Thy Sin Purged

The first chapter of the Book of Mormon contains an account by Nephi of the heavenly vision his father Lehi had which was a call for him to preach to the people at Jerusalem. As I read it this morning, I realized there are some similarities with the vision Isaiah had when he was similarly called to preach. Nephi wrote of his father, “He was carried away in a vision, even that he saw the heavens open, and he thought he saw God sitting upon his throne, surrounded with numberless concourses of angels in the attitude of singing and praising their God” (1 Nephi 1:8). Isaiah described what he saw in these words, “I saw also the Lord sitting upon a throne, high and lifted up, and his train filled the temple. Above it stood the seraphims” (Isaiah 6:1). Both of them saw God on a throne surrounded by angelic beings, angels for Lehi and seraphim for Isaiah. Lehi learned of the wickedness of Jerusalem in a book that was given him and mourned because of their iniquities: “And he read, saying: Wo, wo, unto Jerusalem, for I have seen thine abominations!” (1 Nephi 1:13) Isaiah also mourned because of the wickedness of the people he dwelt with: “Woe is me! for I am undone; because I am a man of unclean lips, and I dwell in the midst of a people of unclean lips” (Isaiah 6:5). For Lehi, this appears to have been the call that sent him forth to preach to the people at Jerusalem: “After the Lord had shown so many marvelous things unto my father, Lehi, yea, concerning the destruction of Jerusalem, behold he went forth among the people, and began to prophesy and to declare unto them concerning the things which he had both seen and heard” (1 Nephi 1:18). Similarly, Isaiah’s vision was his own call to preach to the people: “Also I heard the voice of the Lord, saying, Whom shall I send, and who will go for us? Then said I, Here am I; send me. And he said, Go, and tell this people” (Isaiah 6:8-9). Both prophets went forth to preach against the wickedness of the people of Jerusalem, only Isaiah was about 100 years before Lehi. It may be that one of the reasons that Nephi loved Isaiah so much was that he saw similarities between Isaiah and his own father.

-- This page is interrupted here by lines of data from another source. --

Crystal; Symmetry; Case; Theory; Remark; Result; measured
Ag2 Cu1 Se4 Ti1; I-4; -; SevenNet-l3i5 (machine-learned potential); -; "c44 13.08 GPa; ν (Hill average) 0.406; polycrystalline longitudinal elastic wave velocity v_l 3.555 km s⁻¹; transverse sound velocity v_t of the polycrystalline aggregate 1.414 km s⁻¹; θ_D^el 162.4 K"; -
Co4 In1 Pd5; P4/mmm; -; MACE-MPA-0 (machine-learned potential); -; "c44 88.81 GPa; ν (Hill average) 0.315; polycrystalline longitudinal elastic wave velocity v_l 5.020 km s⁻¹; transverse sound velocity v_t of the polycrystalline aggregate 2.608 km s⁻¹; θ_D^el 357.2 K"; -
Ca2Pt2Pd2P3; I-4m2; -; PET-MAD-S 1.6 (machine-learned potential); -; "c44 30.04 GPa; ν (Hill average) 0.347; polycrystalline longitudinal elastic wave velocity v_l 4.602 km s⁻¹; transverse sound velocity v_t of the polycrystalline aggregate 2.228 km s⁻¹; θ_D^el 285.0 K"; -
CoCu4Ag4; I4/mmm; -; PET-OMat-S (machine-learned potential); not the ground state; "c44 55.09 GPa; ν (Hill average) 0.385; polycrystalline longitudinal elastic wave velocity v_l 3.923 km s⁻¹; transverse sound velocity v_t of the polycrystalline aggregate 1.694 km s⁻¹; θ_D^el 233.8 K"; -
Sn4 Te5 Zn1; I4; -; PET-OMAD-S (machine-learned potential); -; "c44 11.32 GPa; ν (Hill average) 0.291; polycrystalline longitudinal elastic wave velocity v_l 3.152 km s⁻¹; transverse sound velocity v_t of the polycrystalline aggregate 1.712 km s⁻¹; θ_D^el 184.3 K"; -
Cd1 Y1; Pm-3m; with the lattice vectors of ZnY; optB88-vdW; -; "c44 61.16 GPa; ν (Hill average) 0.360"; -
Rb6OSe2; P-3m1; -; MACE-MPA-0 (machine-learned potential); -; "c44 7.08 GPa; ν (Hill average) 0.242; polycrystalline longitudinal elastic wave velocity v_l 2.656 km s⁻¹; transverse sound velocity v_t of the polycrystalline aggregate 1.549 km s⁻¹; θ_D^el 157.4 K"; -
In6 Mg1 Sc1; P4/mmm; -; PET-OMat-S (machine-learned potential); -; "c44 14.94 GPa; ν (Hill average) 0.376; polycrystalline longitudinal elastic wave velocity v_l 3.201 km s⁻¹; transverse sound velocity v_t of the polycrystalline aggregate 1.426 km s⁻¹; θ_D^el 165.6 K"; -
Ag5 Al3; P3m1; -; PET-OMat-S (machine-learned potential); -; "c44 20.10 GPa; ν (Hill average) 0.379; polycrystalline longitudinal elastic wave velocity v_l 3.886 km s⁻¹; transverse sound velocity v_t of the polycrystalline aggregate 1.713 km s⁻¹; θ_D^el 222.8 K"; -
Br2 Fr3 H1; P-3m1; with the lattice vectors of Fr3HCl2; PET-MAD-S 1.6+D3(BJ) (machine-learned potential); -; "c44 12.54 GPa; ν (Hill average) 0.318; polycrystalline longitudinal elastic wave velocity v_l 1.889 km s⁻¹; transverse sound velocity v_t of the polycrystalline aggregate 0.976 km s⁻¹; θ_D^el 96.11 K"; -
Ag3 Ti2; I4/mmm; -; HSE06; -; "c44 53.17 GPa; max. atomic spin moment m_s 1.011 μ_B"; -
Ba2 C1 Mo2 O5; P4/mmm; -; MACE-MPA-0 (machine-learned potential); -; "c44 60.33 GPa; ν (Hill average) 0.304; polycrystalline longitudinal elastic wave velocity v_l 5.727 km s⁻¹; transverse sound velocity v_t of the polycrystalline aggregate 3.036 km s⁻¹; θ_D^el 415.4 K"; -
Co1 Mn2 Ru5; P3m1; -; SevenNet-l3i5 (machine-learned potential); -; "c44 60.15 GPa; ν (Hill average) 0.322; polycrystalline longitudinal elastic wave velocity v_l 5.709 km s⁻¹; transverse sound velocity v_t of the polycrystalline aggregate 2.923 km s⁻¹; θ_D^el 406.0 K"; -
Au1 Ca4 Pd2; R-3m; -; PET-OMAD-S (machine-learned potential); -; "c44 24.29 GPa; ν (Hill average) 0.317; polycrystalline longitudinal elastic wave velocity v_l 3.609 km s⁻¹; transverse sound velocity v_t of the polycrystalline aggregate 1.869 km s⁻¹; θ_D^el 214.5 K"; -
BeZn6Te7; R3; -; PET-OMAD-S (machine-learned potential); -; "c44 22.08 GPa; ν (Hill average) 0.284; polycrystalline longitudinal elastic wave velocity v_l 3.840 km s⁻¹; transverse sound velocity v_t of the polycrystalline aggregate 2.111 km s⁻¹; θ_D^el 233.3 K"; -
Pd1 Si2 V2; P4/mbm; -; SevenNet-l3i5 (machine-learned potential); -; "c44 119.4 GPa; ν (Hill average) 0.331; polycrystalline longitudinal elastic wave velocity v_l 6.580 km s⁻¹; transverse sound velocity v_t of the polycrystalline aggregate 3.311 km s⁻¹; θ_D^el 463.0 K"; -
Co2 Sb3; R-3c; -; PET-OMat-S (machine-learned potential); -; "c44 61.58 GPa; ν (Hill average) 0.307; polycrystalline longitudinal elastic wave velocity v_l 4.320 km s⁻¹; transverse sound velocity v_t of the polycrystalline aggregate 2.281 km s⁻¹; θ_D^el 282.1 K"; -
Al2 Fe1 Mn1 Pt2 Ti2; P-4m2; -; MACE-MPA-0 (machine-learned potential); -; "c44 105.1 GPa; ν (Hill average) 0.339; polycrystalline longitudinal elastic wave velocity v_l 5.048 km s⁻¹; transverse sound velocity v_t of the polycrystalline aggregate 2.489 km s⁻¹; θ_D^el 346.6 K"; -
Cd2 Ga1 Li1 Te4; I-42m; -; PET-OMAD-S (machine-learned potential); -; "c44 18.40 GPa; ν (Hill average) 0.329; polycrystalline longitudinal elastic wave velocity v_l 3.108 km s⁻¹; transverse sound velocity v_t of the polycrystalline aggregate 1.568 km s⁻¹; θ_D^el 165.2 K"; -
Co4 In2 Ni1 Ru1; R-3m; -; PET-OMat-S (machine-learned potential); -; "c44 32.09 GPa; ν (Hill average) 0.397; polycrystalline longitudinal elastic wave velocity v_l 4.712 km s⁻¹; transverse sound velocity v_t of the polycrystalline aggregate 1.945 km s⁻¹; θ_D^el 274.7 K"; -
Cd3 Hg2 Se6 Zn1; P3m1; -; MACE-MPA-0 (machine-learned potential); -; "c44 11.65 GPa; ν (Hill average) 0.351; polycrystalline longitudinal elastic wave velocity v_l 3.135 km s⁻¹; transverse sound velocity v_t of the polycrystalline aggregate 1.502 km s⁻¹; θ_D^el 162.9 K"; -
CdSe; P63/mmc; started as C2/m; LDA; -; "c44 17.51 GPa; ν (Hill average) 0.389"; CdSe (P63mc): Poisson's ratio = 0.38 (polycrystal, 295 K, from pulse-echo speeds of sound)
Cs1 F6 Lu1 Zn1; P312; with the lattice vectors of CsScZnF6; PET-MAD-S 1.6+D3(BJ) (machine-learned potential); -; "c44 15.84 GPa; ν (Hill average) 0.402; polycrystalline longitudinal elastic wave velocity v_l 3.398 km s⁻¹; transverse sound velocity v_t of the polycrystalline aggregate 1.377 km s⁻¹; θ_D^el 176.0 K"; -
C2 Ge1 Nb1; P3m1; -; SevenNet-l3i5 (machine-learned potential); -; "c44 48.59 GPa; ν (Hill average) 0.332; polycrystalline longitudinal elastic wave velocity v_l 6.744 km s⁻¹; transverse sound velocity v_t of the polycrystalline aggregate 3.382 km s⁻¹; θ_D^el 475.4 K"; -
Bi1 Cl6 Li2 Tl1; R-3; -; SevenNet-0 (machine-learned potential); -; "c44 5.49 GPa; ν (Hill average) 0.313; polycrystalline longitudinal elastic wave velocity v_l 2.685 km s⁻¹; transverse sound velocity v_t of the polycrystalline aggregate 1.400 km s⁻¹; θ_D^el 150.4 K"; -
chalcopyrite CuAlSe2; I-42d; -; SevenNet-0 (machine-learned potential); -; "c44 30.24 GPa; ν (Hill average) 0.344; polycrystalline longitudinal elastic wave velocity v_l 4.493 km s⁻¹; transverse sound velocity v_t of the polycrystalline aggregate 2.194 km s⁻¹; θ_D^el 260.9 K"; -
Y4InGaN2; P-6m2; -; MACE-MPA-0 (machine-learned potential); -; "c44 44.94 GPa; ν (Hill average) 0.253; polycrystalline longitudinal elastic wave velocity v_l 4.895 km s⁻¹; transverse sound velocity v_t of the polycrystalline aggregate 2.815 km s⁻¹; θ_D^el 340.8 K"; -
Cr1 Fe1 P2 Sr1; I-4m2; -; PET-OMat-S (machine-learned potential); -; "c44 41.40 GPa; ν (Hill average) 0.266; polycrystalline longitudinal elastic wave velocity v_l 5.051 km s⁻¹; transverse sound velocity v_t of the polycrystalline aggregate 2.852 km s⁻¹; θ_D^el 363.8 K"; -
CoAg2; I4/mmm; -; MACE-MPA-0 (machine-learned potential); -; "c44 52.81 GPa; ν (Hill average) 0.338; polycrystalline longitudinal elastic wave velocity v_l 4.064 km s⁻¹; transverse sound velocity v_t of the polycrystalline aggregate 2.010 km s⁻¹; θ_D^el 267.9 K"; -
Ag2 Cu1 Se4 Si1; I-42m; -; SevenNet-0 (machine-learned potential); -; "c44 15.25 GPa; ν (Hill average) 0.401; polycrystalline longitudinal elastic wave velocity v_l 3.510 km s⁻¹; transverse sound velocity v_t of the polycrystalline aggregate 1.428 km s⁻¹; θ_D^el 166.1 K"; -
Co1 Fe3 Nb2; P6_3/mmc; -; MACE-MPA-0 (machine-learned potential); -; "c44 34.84 GPa; ν (Hill average) 0.366; polycrystalline longitudinal elastic wave velocity v_l 5.179 km s⁻¹; transverse sound velocity v_t of the polycrystalline aggregate 2.380 km s⁻¹; θ_D^el 338.1 K"; -
Hg1 In1 P1 Se1; R3m; -; SOGGA; -; "c44 18.88 GPa; ν (Hill average) 0.337; polycrystalline longitudinal elastic wave velocity v_l 3.690 km s⁻¹; transverse sound velocity v_t of the polycrystalline aggregate 1.829 km s⁻¹; θ_D^el 204.6 K"; -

               Perhaps the most important part of Isaiah’s vision was when he was symbolically cleansed. He wrote, “Then flew one of the seraphims unto me, having a live coal in his hand, which he had taken with the tongs from off the altar: And he laid it upon my mouth, and said, Lo, this hath touched thy lips; and thine iniquity is taken away, and thy sin purged” (Isaiah 6:6). So he received a burning coal from an angelic messenger that took away his sins, representing the power of the atonement of Christ to cleanse his iniquities. Lehi also similarly received something from an angelic messenger: “And he also saw twelve others following him, and their brightness did exceed that of the stars in the firmament. And they came down and went forth upon the face of the earth; and the first came and stood before my father, and gave unto him a book, and bade him that he should read. And it came to pass that as he read, he was filled with the Spirit of the Lord.” After reading, Lehi exclaimed, “Great and marvelous are thy works, O Lord God Almighty! Thy throne is high in the heavens, and thy power, and goodness, and mercy are over all the inhabitants of the earth; and, because thou art merciful, thou wilt not suffer those who come unto thee that they shall perish!” (1 Nephi 1:10-12, 14) Though it doesn’t say in particular that Lehi was cleansed, surely that is what happened for that is what being filled with the Spirit of the Lord does. As the Lord said to Adam, “by the Spirit ye are justified” (Moses 6:60). And Lehi’s exclamation that the Lord is merciful to those who come unto Him was surely motivated by his own forgiveness he received in this experience. Perhaps then we should see a connection between Lehi’s book (representing the word of God) and Isaiah’s live coal (representing Christ’s cleaning power). We can think of the books the Lord has given us—the scriptures—as doing for us what the live coal did for Isaiah: helping to purify us from our sins. That gives us another reason to read and study the word of God, for through it we can receive the Spirit of the Lord which can purge us from our iniquity.